For Luna Luna, Jean-Michel Basquiat designed a Ferris wheel on which recurrent subjects from his earlier work appear. The wheel is accompanied by Miles Davis’s 1986 song “Tutu.”
Artist
Jean-Michel Basquiat
Attraction
Painted Ferris wheel with music
Born
1960, USA
Basquiat began his brief but prolific life as an artist painting the tag SAMO across downtown New York as a teenager in the late 1970s
He frequently drew and painted on found surfaces, including wood and even a refrigerator
His works combine figuration and writing to create compositions bursting with tantalizingly inconclusive meanings


One of the most significant artists of the twentieth century, Jean-Michel Basquiat began his brief but prolific life as an artist painting the tag SAMO across downtown New York as a teenager in the late 1970s. Soon entrenched in the downtown cultural scene, he began to paint on canvas, creating compositions that combine numerous ideas—ranging from a celebration of Black music and sports and an exploration of African American history to critiques of abuses of power by the police.

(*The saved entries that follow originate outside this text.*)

PET-OMat-S (machine-learned potential) gives Sn3PbS3Se in Pmmm (remark: doubtful: the cell and its end members may not have kept one structure) an excess enthalpy over a mechanical mixture of Pmmm Pb₄S₃Se and Pmmm Sn₄S₃Se of 0.471 meV atom⁻¹.

r²SCAN predicts that delafossite ScCuO2 in R-3m (-2.4% uniaxial strain along [1-100]) has a lowest optical-branch frequency at the BZ center (negative for an imaginary mode) of 137.6 cm^-1, a one-third of the trace of the high-frequency dielectric tensor of 5.552 and a mean long-wavelength refractive index of 2.356.

SCAN predicts that C₆MoSi₄Ti in #25 has a near-Fermi-level density of states (DOS, window half-width ≈ 0.4 eV) of 0.224 states/eV per atom.

GGA-PBEsol predicts that SrZrAsPO8 in Cm (remark: doubtful: the cell and its end members may not have kept one structure) has an excess enthalpy over a mechanical mixture of C2/m SrZrP₂O₈ and C2/m SrZrAs₂O₈ of 3.529 meV atom⁻¹.

LAK predicts that AlGePt₂Sr in #119 has a near-Fermi-level density of states (DOS, window half-width ≈ 0.2 eV) of 0.438 states/eV per atom.

HSE predicts that NaLiZrSe3 in C2/m (+0.8% biaxial strain in the (001) plane) has a lattice parameter a of 6.915 Å, a b of 11.77 Å, a lattice constant c of 7.037 Å, a density of 4.374 g/cc, an avg. NN distance rNN of 2.741 Å and a smallest first-neighbour distance of selenium of 2.692 Å.

GGA-PBEsol gives Si₂W₂Zr in #127 a stiffness matrix element C33 of 278.5 GPa, a stiffness matrix element C44 of 101.8 GPa, a VRH Poisson's ratio of 0.364, a polycrystalline longitudinal sound velocity of 5.113 km/s, a shear sound speed (polycrystalline) of 2.365 km/s and a Debye temperature from elastic constants of 318.4 K.

r²SCAN predicts that F₈MgY₂ in #12 (ε = +3% along [010], all other strain components zero) has a strain energy of 7.583 meV atom⁻¹ and a stress along the uniaxial loading direction (positive for tension) of 6.061 GPa.

r²SCAN predicts that TiPtNi2 in Cmcm has a lattice parameter a of 5.278 Å, a b of 9.039 Å, a lattice constant c of 4.248 Å, a density of 11.81 g/cc and an avg. NN distance rNN of 2.541 Å.

optB88-vdW predicts that Al₄Co₆NbTa in #139 has a near-Fermi-level density of states (DOS, window half-width ≈ 0.4 eV) of 0.598 states/eV per atom and an excess enthalpy over a mechanical mixture of P4/mmm NbCo₃Al₂ and P4/mmm TaCo₃Al₂ of -0.118 meV atom⁻¹.

In the lab, unstrained O4ScV (I41/amd) shows a density of 3600 kg/m³. r²SCAN gives scheelite O₄ScV ((110)-plane biaxial strain: +1%) a lattice constant c of 10.73 Å, a density of 4.217 g/cc, an avg. NN distance rNN of 1.802 Å, a smallest first-neighbour distance of vanadium of 1.718 Å, a d_max from V to its first coordination shell of 1.738 Å and a relative change in the (110) interplanar spacing of -1.204 %.

HSE gives Hf₂NbSb in #123 an average volume per atom of 20.6 Å^3/atom.

r2SCAN+D3(BJ) predicts that HfSe₆SnZr in #149 ((0001)-plane biaxial strain: -1%) has an average volume per atom of 25.7 Å^3/atom.

GGA-PBEsol predicts that Cs2GeF4Br2 in I4/mmm (remark: doubtful) has a hole effective mass mh* harmonically averaged over directions of 3.303 m₀.

PET-MAD-S 1.6 (machine-learned potential) gives Be₄Mg₂S₃Se₃ in #156 a stiffness matrix element C44 of 26.98 GPa, a VRH Poisson's ratio of 0.275, a polycrystalline longitudinal sound velocity of 6.142 km/s, a shear sound speed (polycrystalline) of 3.420 km/s and a Debye temperature from elastic constants of 428.5 K.

GGA-PBEsol predicts that Ba4As9P3 in P1 has an E_form of -0.63 eV atom⁻¹.

MACE-MPA-0 (machine-learned potential) predicts that LaRh2Si2C in I4/mmm (remark: without LO-TO splitting) has an ω_max(Γ) of 923 cm^-1.

HSE gives AgO₄ScSn in #82 a computed band gap of 3.08 eV.

HSE predicts that Ag₃AsSe₄ in #215 has a computed band gap of 0.00 eV.

SevenNet-l3i5 (machine-learned potential) predicts that AlC₂Ga₃O₂ in #42 has an E_form of -0.76 eV atom⁻¹.

HSE gives CaPZn in #12 (uniaxial strain ε = +1% along [010]) a computed band gap of 1.18 eV.

GGA-PBEsol predicts that AgMg₄Ti in #123 (remark: doubtful) has a basal-plane ρe-ph at 300 K of 15.41 μΩ·cm, a c-axis ρe-ph at 300 K of 52.09 μΩ·cm, an electron-phonon coupling constant λ of 0.321 and an electron mean free path at 300 K of 8.645 nm.

GGA-PBEsol predicts that CuInSc in #194 has an E_form of -0.36 eV atom⁻¹.

GGA-PBEsol gives K2PoI6 in I4/m a computed lowest direct bandgap of 1.878 eV.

The classic anatomical reference book Gray’s Anatomy was given to him as a child after he was hit by a car—the visuals from which inspired the exposed skeletons and internal organs of his figures.
Basquiat was a self-taught artist whose symbolic compositions combine colorful, naïve stick figures—appearing as if they are floating in space—with cryptic, poetic words written in assertive capital letters, often repeated and crossed out. Music was hugely influential to Basquiat; he regularly attended Mudd Club and other countercultural venues and formed his own no-wave band, Gray. The band was titled after the classic anatomical reference book Gray’s Anatomy—a book given to him as a child after he was hit by a car—the visuals from which inspired the exposed skeletons and internal organs of his figures.

For Luna Luna, Basquiat designed a Ferris wheel on which recurrent subjects from his earlier work appear, including jazz musician Charlie Parker (referenced with the song title “Billie’s Bounce”) and race (referenced with the words “Jim Crow”). The wheel is accompanied by Miles Davis’s 1986 song “Tutu.” It was only after Heller had secured permission to use the song that Basquiat agreed to create the Ferris wheel.